The National Telecommunications and Information Administration (NTIA) announced a timeline for the first round of broadband stimulus funding. On July, 1, the NTIA issued the first Notice of Funding Availability (NOFA) for broadband grants to be released this November. The Broadband Technology Opportunities Program (BTOP), Broadband Initiatives Program (BIP) and the State Broadband Data and Development Grant Program will issue approximately $4 billion in the first of three funding rounds.
In an effort to look at all the pieces on the board, agency leaders from the Paterson administration convened a meeting with community leaders, educational administrators, not-for-profits, and broadband providers to review current funding opportunities for broadband outlined in the NOFA.

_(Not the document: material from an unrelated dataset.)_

r²SCAN+rVV10 run on hexafluoroacetylacetone (enol) adsorbed on a free monolayer of MoS2, with one top S in 16 missing, coverage 0.72 per nm², intact finished: closest nonbonded contact between adsorbate O and surface S = 3.30 Å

“The Paterson administration recognizes we must take every opportunity to maximize federal stimulus funding opportunities to expand broadband in both urban and rural areas. We are making every effort to ensure applicants understand the guidelines and eligibility requirements, and critical timelines for applying for broadband stimulus funds,” Dr. Melodie Mayberry-Stewart, New York State Chief Information Officer and Director of the Office for Technology (OFT), said during the meeting.
The information session, hosted by OFT, the Governor’s Economic Recovery Office, the New York State Public Service Commission, and the New York State Foundation for Science, Technology, and Innovation, outlined the finer points of the NOFA and stressed the importance of adhering to the guidelines provided. “I encourage each of you to read the NOFA, monitor the NYS Broadband Stimulus and federal stimulus websites, attend webinars, and most importantly be certain you have a quality assurance program in place so your applications are not delayed or rejected,” Sharon Cates-Williams, deputy CIO for OFT, said.
Among one of the key issues discussed regarding the NOFA and the state’s pre-existing universal broadband initiative was the state’s mapping status. The New York State Universal Broadband Strategy was initiated to map existing wired broadband availability, as well as help to understand where the unserved and underserved areas remain across the state. During the information session, William Johnson, Assistant Deputy Director of Operations for the Office of Cyber Security and Critical Infrastructure Coordination, provided an update on the mapping project.
“Comprehensive mapping is essential in prioritizing stimulus funding. The statewide mapping initiative is a fluid process and we will continue to revise the broadband coverage and availability maps to reflect updates made by county leaders and service providers,” Mr. Johnson said. “We are at the forefront of this initiative.”
For the state of New York, broadband stimulus money would bolster programs and initiatives already in place, giving the state an advantage when applying for grants, if done properly. For many of those in attendence, these funds represent the future of New York’s workforce and economic well-being.
“Using federal stimulus funds for New York State will accelerate our economic recovery. County leaders remain committed to harness the potential of broadband technology,” Stephen Acquario, executive director of the New York State Association of Counties, said.
“Using these funds for job creation and enhancing law enforcement public safety answering points will help grow local economies and also protect the public.”